This indicates that while your request was successful, you are over your nominal limit, and subsequent requests may be throttled if you continue to exceed your quota. Treat this as an early warning—subsequent calls may be throttled.

### Rate Limit Response Headers

Here's a simple explanation of response headers you can use to track you limits quotas:

<Expandable title="Description of Rate Limits response headers">
  | Header                                      | Description                                                                                                                                                                                                                            |
  | :------------------------------------------ | :------------------------------------------------------------------------------------------------------------------------------------------------------------------------------------------------------------------------------------- |
  | `x-ratelimit-limit-requests`                | The maximum number of requests that are permitted per minute.                                                                                                                                                                          |
  | `x-ratelimit-limit-tokens`                  | The maximum number of tokens that are permitted per minute.                                                                                                                                                                            |
  | `x-ratelimit-remaining-requests`            | The remaining number of requests that are permitted before exhausting the rate limit.                                                                                                                                                  |
  | `x-ratelimit-remaining-tokens`              | The remaining number of tokens that are permitted before exhausting the rate limit.
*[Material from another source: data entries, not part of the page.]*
Relaxed structures: P-3m1 La2O2Se(0001) on C2/c CaGa4O7(110)

6 cells of La2O2Se(0001) on 2 of CaGa4O7(110), with [11-20] along [1-10]; the film is strained by +4.3% and −2.5% in the plane and −0.6% along its normal. The learned potential PET-MAD placed the film on the substrate, for up to three pairs of terminations. DFT then relaxed up to 6 Å on each side of the interface, with the rest of the substrate held and the rest of the film rigid, and the same atoms of each slab alone.

The interface (12 Ca, 48 Ga, 36 La, 120 O and 18 Se atoms), relaxed in r2SCAN+rVV10:
234
Lattice="-1.6825 7.8005 0 -11.2373 0 0 0 0 56" pbc="T T F"
O -7.974 6.097 6.827
O -2.356 6.097 6.827
Ga -12.091 5.439 7.44
Ga -6.472 5.439 7.44
O -8.658 1.965 7.52
O -3.04 1.965 7.52
O -10.842 6.653 7.763
O -5.224 6.653 7.763
Ca -10.413 0.829 7.94
Ca -4.795 0.829 7.94
O -11.997 3.865 8.302
O -6.379 3.865 8.302
Ga -9.123 6.284 8.253
Ga -3.505 6.284 8.253
Ga -8.107 3.064 8.751
Ga -2.488 3.064 8.751
O -9.206 4.598 9.123
O -3.587 4.598 9.123
O -8.215 7.569 9.178
O -2.596 7.569 9.178
Ga -10.8 3.843 9.772
Ga -5.181 3.843 9.772
O -10.47 2.062 9.935
O -4.851 2.062 9.935
O -7.637 2.489 10.454
O -2.018 2.489 10.454
Ga -7.124 0.732 10.586
Ga -1.506 0.732 10.586
O -10.452 7.767 11.135
O -4.833 7.767 11.135
O -11.43 4.8 11.155
O -5.811 4.8 11.155
Ga -9.933 1.359 11.54
Ga -4.314 1.359 11.54
Ga -10.573 6.132 12.045
Ga -4.955 6.132 12.045
O -5.973 0.642 12.06
O -0.354 0.642 12.06
Ca -7.579 3.85 12.346
Ca -1.96 3.85 12.346
O -8.846 5.765 12.537
O -3.227 5.765 12.537
O -9.348 2.442 12.855
O -3.729 2.442 12.855
Ga -7.764 7.047 13.316
Ga -2.146 7.047 13.316
O -11.655 6.465 13.509
O -6.037 6.465 13.509
O -11.931 3.424 14.222
O -6.312 3.424 14.222
Ga -10.203 2.841 14.415
Ga -4.585 2.841 14.415
O -8.62 7.447 14.876
O -3.001 7.447 14.876
O -9.121 4.124 15.195
O -3.503 4.124 15.195
Ca -10.388 6.039 15.386
Ca -4.77 6.039 15.386
O -10.312 1.446 15.671
O -4.693 1.446 15.671
Ga -7.394 3.757 15.686
Ga -1.775 3.757 15.686
Ga -6.344 0.714 16.206
Ga -0.725 0.714 16.206
O -7.503 2.123 16.612
O -1.884 2.123 16.612
O -12.157 5.11 16.559
O -6.538 5.11 16.559
Ga -9.153 1.384 17.137
Ga -3.534 1.384 17.137
O -10.388 7.409 17.288
O -4.77 7.409 17.288
O -5.897 0.008 17.842
O -0.278 0.008 17.842
Ga -7.132 6.033 17.993
Ga -1.513 6.033 17.993
O -8.782 5.293 18.518
O -3.163 5.293 18.518
O -9.746 2.307 18.571
O -4.128 2.307 18.571
Ga -9.941 6.703 18.924
Ga -4.322 6.703 18.924
Ga -8.891 3.66 19.443
Ga -3.272 3.66 19.443
O -11.591 5.971 19.459
O -5.973 5.971 19.459
Ca -11.515 1.378 19.744
Ca -5.896 1.378 19.744
O -7.163 3.292 19.935
O -1.545 3.292 19.935
O -9.348 7.77 20.254
O -3.729 7.77 20.254
Ga -11.7 4.575 20.715
Ga -6.082 4.575 20.715
O -9.973 3.993 20.907
O -4.354 3.993 20.907
O -10.248 0.952 21.621
O -4.63 0.952 21.621
Ga -8.521 0.369 21.813
Ga -2.902 0.369 21.813
O -6.937 4.974 22.274
O -1.319 4.974 22.274
O -7.439 1.652 22.593
O -1.82 1.652 22.593
Ca -8.706 3.567 22.784
Ca -3.087 3.567 22.784
O -10.309 6.701 22.945
Ga -11.344 1.256 23.073
Ga -5.703 1.315 23.075
O -4.653 6.78 23.107
Ga -11.945 6.05 23.579
Ga -6.324 6.059 23.579
O -10.569 2.651 23.935
O -7.496 7.455 23.913
O -4.822 2.643 23.957
O -1.889 7.425 24.01
Ga -9.133 6.694 24.378
O -8.634 4.968 24.601
Ga -3.517 6.673 24.612
O -3.156 4.872 24.875
O -11.488 5.348 25.199
O -5.905 5.367 25.228
Ga -11.189 3.555 25.363
Ga -5.284 3.653 25.376
O -9.838 7.756 25.639
O -6.979 2.922 25.894
O -4.063 7.569 26.079
O -1.482 2.865 26.228
Ga -8.199 4.309 26.247
Ga -7.137 1.171 26.506
O -9.852 3.484 26.641
Ga -2.575 4.39 26.61
O -5.43 0.663 26.858
Ga -1.614 1.121 27.026
O -4.312 3.575 27.006
Ca -11.329 6.832 27.1
Ca -5.951 6.497 27.195
O -11.111 0.886 27.613
O -7.934 5.307 27.718
O -1.86 5.606 27.707
Ga -4.584 1.921 27.867
Ga -9.864 2.184 27.902
O -8.226 1.348 27.98
O -2.92 1.316 28.326
O -5.59 5.856 29.386
O -10.47 6.699 29.419
O -5.452 1.868 29.506
O -9.829 2.938 29.574
La -8.863 5.149 29.879
O -2.435 4.042 29.977
La -1.627 6.252 30.11
O -1.363 0.214 30.162
La -7.891 1.131 30.292
La -3.635 0.015 30.422
La -0.867 2.422 30.434
La -4.668 3.983 30.378
Se -7.165 3.427 32.19
Se -7.937 7.233 32.164
Se -10.198 0.755 32.31
Se -11.109 4.686 32.289
Se -3.135 2.117 32.494
Se -3.937 5.984 32.465
La -1.43 0.371 34.395
La -5.485 1.667 34.387
La -9.505 2.966 34.356
La -2.27 4.281 34.393
La -6.312 5.561 34.382
La -10.344 6.854 34.366
O -7.852 1.256 35.006
O -0.641 2.557 35.006
O -4.667 3.857 35.006
O -8.694 5.157 35.006
O -1.482 6.457 35.006
O -5.509 7.757 35.006
O -1.464 0.349 36.763
O -5.49 1.649 36.763
O -9.517 2.949 36.763
O -2.305 4.249 36.763
O -6.332 5.549 36.763
O -10.358 6.849 36.763
La -7.877 1.233 37.389
La -0.665 2.533 37.389
La -4.692 3.834 37.389
La -8.718 5.134 37.389
La -1.507 6.434 37.389
La -5.533 7.734 37.389
Se -10.28 0.802 39.44
Se -3.069 2.102 39.44
Se -7.095 3.402 39.44
Se -11.121 4.703 39.44
Se -3.91 6.003 39.44
Se -7.936 7.303 39.44
La -1.443 0.37 41.489
La -5.469 1.67 41.489
La -9.496 2.97 41.489
La -2.284 4.27 41.489
La -6.311 5.57 41.489
La -10.337 6.87 41.489
O -7.852 1.256 42.115
O -0.641 2.557 42.115
O -4.667 3.857 42.115
O -8.694 5.157 42.115
O -1.482 6.457 42.115
O -5.509 7.757 42.115
O -1.464 0.349 43.872
O -5.49 1.649 43.872
O -9.517 2.949 43.872
O -2.305 4.249 43.872
O -6.332 5.549 43.872
O -10.358 6.849 43.872
La -7.877 1.233 44.497
La -0.665 2.533 44.497
La -4.692 3.834 44.497
La -8.718 5.134 44.497
La -1.507 6.434 44.497
La -5.533 7.734 44.497
Se -10.265 0.813 46.56
Se -3.054 2.114 46.56
Se -7.08 3.414 46.56
Se -11.106 4.714 46.56
Se -3.895 6.014 46.56
Se -7.921 7.314 46.56
La -1.408 0.397 48.627
La -5.434 1.697 48.627
La -9.46 2.997 48.627
La -2.249 4.297 48.627
La -6.275 5.597 48.627
La -10.301 6.897 48.627
O -7.881 1.25 49.163
O -0.67 2.551 49.163
O -4.696 3.851 49.163
O -8.722 5.151 49.163
O -1.511 6.451 49.163
O -5.537 7.751 49.163

The strained slab of P-3m1 La2O2Se(0001) alone (36 La, 36 O and 18 Se atoms), relaxed in r2SCAN+rVV10:
90
Lattice="-1.6825 7.8005 0 -11.2373 0 0 0 0 33.6" pbc="T T F"
O -1.453 0.336 7.09
O -5.481 1.636 7.09
O -9.51 2.936 7.09
O -2.299 4.236 7.09
O -6.324 5.537 7.09
O -10.348 6.837 7.09
La -7.928 1.192 7.641
La -0.715 2.492 7.64
La -4.741 3.792 7.641
La -8.768 5.092 7.641
La -1.558 6.393 7.64
La -5.585 7.692 7.641
Se -10.304 0.774 9.688
Se -3.092 2.074 9.688
Se -7.119 3.375 9.688
Se -11.145 4.675 9.688
Se -3.934 5.975 9.688
Se -7.96 7.275 9.688
La -1.454 0.356 11.738
La -5.481 1.656 11.738
La -9.507 2.956 11.738
La -2.296 4.256 11.737
La -6.322 5.556 11.738
La -10.348 6.856 11.738
O -7.861 1.246 12.366
O -0.65 2.546 12.366
O -4.676 3.846 12.366
O -8.702 5.146 12.366
O -1.491 6.447 12.366
O -5.517 7.747 12.366
O -1.473 0.339 14.123
O -5.499 1.639 14.123
O -9.525 2.939 14.123
O -2.314 4.239 14.123
O -6.34 5.539 14.123
O -10.366 6.839 14.123
La -7.885 1.223 14.748
La -0.674 2.523 14.748
La -4.7 3.823 14.748
La -8.726 5.123 14.748
La -1.515 6.423 14.748
La -5.541 7.724 14.748
Se -10.289 0.792 16.799
Se -3.078 2.092 16.799
Se -7.104 3.392 16.799
Se -11.13 4.692 16.799
Se -3.919 5.992 16.799
Se -7.945 7.293 16.799
La -1.452 0.36 18.849
La -5.478 1.66 18.849
La -9.504 2.96 18.849
La -2.293 4.26 18.849
La -6.319 5.56 18.849
La -10.345 6.86 18.849
O -7.861 1.246 19.474
O -0.65 2.546 19.474
O -4.676 3.846 19.474
O -8.702 5.146 19.474
O -1.491 6.447 19.474
O -5.517 7.747 19.474
O -1.473 0.339 21.231
O -5.499 1.639 21.231
O -9.525 2.939 21.231
O -2.314 4.239 21.231
O -6.34 5.539 21.231
O -10.366 6.839 21.231
La -7.885 1.223 21.856
La -0.674 2.523 21.856
La -4.7 3.823 21.856
La -8.726 5.123 21.856
La -1.515 6.423 21.856
La -5.541 7.724 21.856
Se -10.273 0.803 23.919
Se -3.062 2.103 23.919
Se -7.088 3.403 23.919
Se -11.115 4.704 23.919
Se -3.904 6.004 23.919
Se -7.93 7.304 23.919
La -1.416 0.387 25.986
La -5.442 1.687 25.986
La -9.469 2.987 25.986
La -2.257 4.287 25.986
La -6.284 5.587 25.986
La -10.31 6.887 25.986
O -7.889 1.24 26.523
O -0.678 2.54 26.523
O -4.704 3.84 26.523
O -8.731 5.141 26.523
O -1.52 6.441 26.523
O -5.546 7.741 26.523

Note that the limit is replenished continuously. If your usage is sustainably below the rate limit, this number will hover near its maximum value. |
  | `x-ratelimit-reset-requests`                | The time in seconds until the rate limit (based on requests) resets.                                                                                                                                                                   |
  | `x-ratelimit-reset-tokens`                  | The time in seconds until the rate limit (based on tokens) resets.                                                                                                                                                                     |
  | `x-ratelimit-dynamic-scale-requests`        | The current dynamic scale factor applied to your request rate limit.                                                                                                                                                                   |
  | `x-ratelimit-dynamic-scale-tokens`          | The current dynamic scale factor applied to your token rate limit.                                                                                                                                                                     |
  | `x-ratelimit-dynamic-period-remaining`      | The time in seconds until the next dynamic rate limit adjustment.                                                                                                                                                                      |
  | `x-ratelimit-dynamic-period-usage-requests` | Your average request usage in the current adjustment period, as a percentage.                                                                                                                                                          |
  | `x-ratelimit-dynamic-period-usage-tokens`   | Your average token usage in the current adjustment period, as a percentage.                                                                                                                                                            |
  | `x-ratelimit-over-limit`                    | Set to "yes" if a request that is over the limit is processed. This happens when the system has spare capacity, and the request is handled with a lower priority.                                                                      |
  | `Retry-After`                               | The time in seconds to wait before making another request if the rate limit is exceeded.                                                                                                                                               |
</Expandable>